Mike Waggoner wrote:

I am a 44 yr.old man who has struggled with pornography most of my life. I was 5 yrs. old when a neighbor kid smuggled one of his dad's Playboys out to the "fort". I can still see the first image as though it was yesterday. As strange as it may sound, I was addicted at first sight at the age of 5. It continued to get worse as I got older. By the time I was 20, I viewed pornography as often as possible, and in my later 20's and early 30's the internet made it easy and cheap. My wife has always known of the problem but always believed my lies that I was through with it. Why wouldn't she believe her "loving, deeply spiritual, Bible teaching husband"? Three months ago our business partner discovered on the company computer, pornography.
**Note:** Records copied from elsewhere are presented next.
Relaxed crystal structures

ScRhSi2 (Pnma), relaxed in PBE:
{"group": "Pnma", "cell": {"a": 6.338, "b": 4.043, "c": 9.56}, "sites": [["Sc", "4c", 0.2399, 0.25, 0.3174], ["Rh", "4c", 0.0836, 0.25, 0.5988], ["Si", "4c", 0.2316, 0.25, 0.0278], ["Si", "4c", 0.456, 0.25, 0.6585]]}

ScRhSi (Pnma), relaxed in PBE:
{"group": "Pnma", "cell": {"a": 6.527, "b": 4.071, "c": 7.271}, "sites": [["Sc", "4c", 0.0087, 0.25, 0.6895], ["Rh", "4c", 0.1562, 0.25, 0.0637], ["Si", "4c", 0.2859, 0.25, 0.386]]}

ScIrSi (Pnma), relaxed in PBE:
{"group": "Pnma", "cell": {"a": 6.484, "b": 4.068, "c": 7.322}, "sites": [["Sc", "4c", 0.0114, 0.25, 0.6857], ["Ir", "4c", 0.1604, 0.25, 0.0606], ["Si", "4c", 0.2886, 0.25, 0.3794]]}

ScOsSi (P-62m), relaxed in PBE:
{"group": "P-62m", "cell": {"a": 6.907, "c": 3.375}, "sites": [["Sc", "3g", 0.5976, 0, 0.5], ["Os", "3f", 0.2545, 0, 0], ["Si", "2c", "1/3", "2/3", 0], ["Si", "1b", 0, 0, 0.5]]}

Relaxed crystal structures

Zr3AsTe3 (P21/m), relaxed in r2SCAN:
{"group": "P2_1/m", "cell": {"a": 8.156, "b": 4.004, "c": 11.318, "beta": 90.56}, "sites": [["Zr", "2e", 0.0995, 0.25, 0.1172], ["Zr", "2e", 0.1165, 0.25, 0.6441], ["Zr", "2e", 0.6709, 0.25, 0.1247], ["As", "2e", 0.1169, 0.25, 0.8791], ["Te", "2e", 0.1453, 0.25, 0.3773], ["Te", "2e", 0.6179, 0.25, 0.868], ["Te", "2e", 0.628, 0.25, 0.3755]]}

Zr3AsTe3 (P63/m), relaxed in r2SCAN:
{"group": "P6_3/m", "cell": {"a": 11.045, "c": 3.873}, "sites": [["Zr", "6h", 0.5008, 0.1431, 0.25], ["Te", "6h", 0.3458, 0.2976, 0.25], ["As", "2c", "1/3", "2/3", 0.25]]}

Zr3AsTe3 (P63/m), relaxed in PBEsol:
{"group": "P6_3/m", "cell": {"a": 10.913, "c": 3.779}, "sites": [["Zr", "6h", 0.5002, 0.1396, 0.25], ["Te", "6h", 0.3442, 0.2923, 0.25], ["As", "2c", "1/3", "2/3", 0.25]]}

Zr4Co2In5 (P2/m), relaxed in PBEsol:
{"group": "P2/m", "cell": {"a": 7.44, "b": 3.256, "c": 8.966, "beta": 94.86}, "sites": [["Zr", "2m", 0.2982, 0, 0.5606], ["Zr", "2m", 0.3171, 0, 0.1593], ["Co", "2n", 0.4229, 0.5, 0.3664], ["In", "1b", 0, 0.5, 0], ["In", "2n", 0.04, 0.5, 0.3322], ["In", "2n", 0.3422, 0.5, 0.8584]]}

CaZrAs2 (R-3m), relaxed in r2SCAN:
{"group": "R-3m", "cell": {"a": 3.964, "c": 20.361}, "sites": [["Ca", "3a", 0, 0, 0], ["Zr", "3b", 0, 0, 0.5], ["As", "6c", 0, 0, 0.2421]]}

I have since been dismissed from a job that I loved. Thankfully, my wife has stood by me and helped me find the help I needed. I have found a 12 step group and I have been sexually sober from my porn addiction for 3 months now. I must tell anyone reading this...Jesus is the answer along with friends who understand the addiction. Look for the help, because it's there.

 

Lovesick wrote:

I am a 15 year old teenager and have struggled with pornography and masturbation addictions my entire life, litterally since I can remember. I have become very close to God in the past two years and I am so enjoying getting closer to God and building relationship with Him. I believe it is about relationship, not religion, which is why Jesus hated what the Pharisees believes in. After I gave my life to God two years ago, I went somewhere around a year without porn or masturbating, then I fell back into it several differant occasions. It got to the point where I couldn't go more than two days, if not a fay, without masturbating. God is working in my life and currently I'm at the two week mark. It isn't always easy but it's so worth the fight and God is so willing to set us free and forgive us all our sins if we just follow after Him and seek His love and grace. God is good and wants to see the entire woe freed from this mess, and so do I. And I'm here to say that's it's possible, so don't give up hope.

 

Adam wrote:

I have been struggling with pornography and masturbation since I have been 11 years old. I often look at porn for an excessive amount of time and then have period of time where I try to change my ways. I've never been able to treat it. My thoughts are always filled with sexual desires and thoughts I can't control. I haven't told anyone about my struggles yet. I just wanna live for God and quit this habit. I really feel like I am living a lie. I feel like I go to church and put on a smile and pretend everything is fine. I go to youth group and do the same. I'm sick of being fake and afraid of speaking up. I've always been surrounded by God and have always felt his love. I wanna be set free from this addiction. I've been through a lot and I feel like masturbation and pornography release me from the constant stress and pain.